Written on Tuesday, 01 March 2011 07:44

When Englishman Tony Jacklin won the 1969 Open Championship at Royal Lytham it was regarded as a staggering achievement by a single minded and extremely confident golfer.

American superstars dominated the game and there was barely a sprinkling of non-Americans at the top levels of the game. Jacklin, along with South African star, Gary Player, and Australians Bruce Crampton, Bruce Devlin and Peter Thomson were the best of the ‘foreigners'.

There was no official world ranking but the American money list was simply, with a few aforementioned exceptions, full of Americans.

Jacklin's win was followed seven years later not by a win but a second place finish in The Open at Royal Birkdale. Spaniard Severiano Ballesteros' brilliant play was a portent of what was to come.

Seve's contemporaries, Bernhard Langer, Nick Faldo, Sandy Lyle, Ian Woosnam and Jose-Maria Olazabal raised the level and the expectations of European golf to an almost undreamed of level and their success in major championships, and the Ryder Cup, gave those coming behind a belief that they could do well at the very top levels of the game.

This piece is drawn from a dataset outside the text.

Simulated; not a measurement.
{"formula": "Mg6SnO8", "space_group": "Fm-3m", "property": "point defect", "of": {"defect": "Sb on Sn's site"}, "method": {"name": "HSE06 supercell at one k-point, with the atoms held where r²SCAN left them after a search in PBEsol, and corrected for its size", "program": "VASP 6.6.1, with our DFT code for the band gap and the permittivities, and pydefect 0.10.1 for the correction"}, "notes": ["Charges from +1 to −1 were calculated, in a supercell of 90 atoms whose images lie 10.5 Å apart. There, at one mean-value k-point, away from Γ, VASP relaxed ten defect structures with PBEsol, and then, with r²SCAN, the best at each charge that the defect held. A relaxation stops, often at its first step in the second functional, once it is predicted to gain under 4 meV more in the first or 8 meV in the second, and that gain is counted. One that runs out of steps may have up to 50 meV left. The size correction (after Kumagai and Oba) uses a static permittivity of 9.7.", "Only the nearest neighbours are listed, so longer bonds may be left out.", "The remaining notes are on the crystal's structure and ground state.", "The gap in r²SCAN is typically 20 to 30% too narrow, by our tests."], "caution": "Some of these results are doubtful; see the notes after them.", "structure": {"cell": {"a": 8.537}, "sites": [["Mg", "24d", 0, 0.25, 0.25], ["Sn", "4a", 0, 0, 0], ["O", "8c", 0.25, 0.25, 0.25], ["O", "24e", 0.2391, 0, 0]], "relaxed_in": "r²SCAN", "starting_structure": "a guess, made by putting other elements into a known structure and scaling its cell"}, "values": {"host_band_gap_eV": 5.57, "stable_charges": [1, 0], "further_charges_may_be_stable": true, "transition_levels": [{"charges": "+1/0", "above_valence_band_eV": null, "below_conduction_band_eV": null}]}, "ground_state": {"method": "r²SCAN", "program": "our DFT code", "energy_above_hull_meV_per_atom": 64, "magnetic_order": "none"}, "notes_on_the_results": {"notes": ["The perfect crystal gains by a distortion that a defect or a carrier set off in another calculation, so it is probably unstable at 0 K, and these numbers are for the undistorted form.", "VASP then ran HSE06 on two of the defect's structures and on the perfect cell, with the atoms held. Those are the states that were stable in r²SCAN or might become so, and the hybrid hasn't tested any other charge. The valence-band top is the perfect cell's highest level, moved by r²SCAN's step from its k-point to the true top, and the gap of 5.6 eV is HSE06's by our DFT code. These values leave out spin–orbit coupling, which hardly changes the ground state's gap.", "As the Fermi level rises through the gap, the defect's charge goes from +1 to 0. (+1/0) isn't settled: at a charge of 0, the study in r²SCAN, with self-interaction taken out, traps its electron, and the hybrid binds it less than that study does, and by under 0.6 eV if at all, on a structure from that study. It isn't known whether the defect can turn negative.", "Counting from the valence-band top, the study from r²SCAN's energies, in the same gap, has (+1/0) at 4.37 eV. That study's energy at a charge of 0 isn't plain r²SCAN's, whose self-interaction tends to spread a carrier. The trapped electron's energy is taken from its orbital, as calculated in the same structure without that carrier. Not all of that study's levels are settled.", "At a charge of +1, it has 6 O at 1.98 Å, where Sn had 6 O at 2.04 Å.", "With self-interaction taken out, the study in r²SCAN traps an electron 1.20 eV from the conduction-band bottom, at a charge of 0. Methods can differ by half an eV or more on such a carrier, even on one structure.", "These further numbers aren't settled. A state at a charge of 0 isn't counted, since a carrier is bound less than in r²SCAN with its self-interaction taken out. If it is counted, then by HSE06's own states, at +1 and 0, (+1/0) lies 0.16 eV below the conduction-band bottom.", "No starting structure put a second electron into the first one's distortion, so a state with two may lie lower than any here, which would deepen its level or add one.", "HSE06 often makes so wide a gap too narrow, by a few tenths of an eV or, in the widest, by over 2 eV, so levels may lie further from one edge or both than is given, and one just inside the true gap may be missed."], "on_the_method": {"known_error": "Twenty donors' levels were 0.13 eV from measured ones on average, but the eight deeper than 0.1 eV were 0.3 off and the worst 1.2."}}, "run_times": {"this_property": ["Our DFT code, HSE06 single point with band energies (15 atoms, 3×3×3 k-mesh, bands at 1 k-point): 12 s on 16 vCPUs (AMD EPYC).", "Our DFT code, r²SCAN single point with band energies (15 atoms, 5×5×5 k-mesh, bands at 4 k-points): 4 s on 4 vCPUs (AMD EPYC).", "Our DFT code, r²SCAN DFPT Γ-point phonons, permittivity and Born charges with their ground state (15 atoms, 4×4×4 k-mesh, further k-points of its own for the field's response): 16 s on 16 vCPUs (AMD EPYC).", "pydefect, finite-size charge corrections, 14 runs: 2 to 3 s each on 4 vCPUs (AMD EPYC), summing to 33 s.", "Its runs, timed or not, include those on the perfect crystal, and the semilocal search for the defect's structures."]}}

Tiger Woods, at the end of the 1990s, replaced Nick Faldo and Greg Norman as the game's dominant player but anyone who looked just below Woods could see Europe was continuing to produce first-class players.

Woods' fall from the top of the game is well-documented and the continual dissection of his swing and his game is now getting quite tiresome and a distraction from the fine play of others.

At the World Match Play Championship in Arizona, which ended on Monday morning, Luke Donald and Martin Kaymer fought out an all-European final and for those who care about the rankings they make for some interesting reading.

Kaymer, despite losing to Donald, ascended to the top position. Lee Westwood fell a single place to No.2, Donald moved to No.3 and US Open champion Graeme McDowell is fourth.

Woods is next but also inside the top 20 are Europeans Paul Casey (7), Rory McIlroy (9), Ian Poulter (13), Robert Karlsson (17) and the aging Spaniard Miguel Angel Jimenez (20) - nine in total.

The game has never been more global and while the Americans still assume their tour is the only place anyone should want to play, the European Tour now hosts events all over the world. There is a good argument to suggest that the enormous variety of both course and condition has expanded the skills of those who chose to participate in the world game.

The non-travelling American - as always the norm rather than the exception - plays terrific golf at home but the conditions vary hardly at all from week to week and, as a consequence, the ‘foreigners' have developed more rounded games. They have also learned the American style of power golf so demanded by the golf courses of the US Tour.

Our players, too, have been a part of the swing that has moved the balance of power from America. They, too, have learned to play the typical American course but, by developing their games initially in the wind of our coastal courses with their firm green and difficult conditions, there is an added dimension to their talents.

Woods will come back but the game is irrevocably changed and that is a good thing.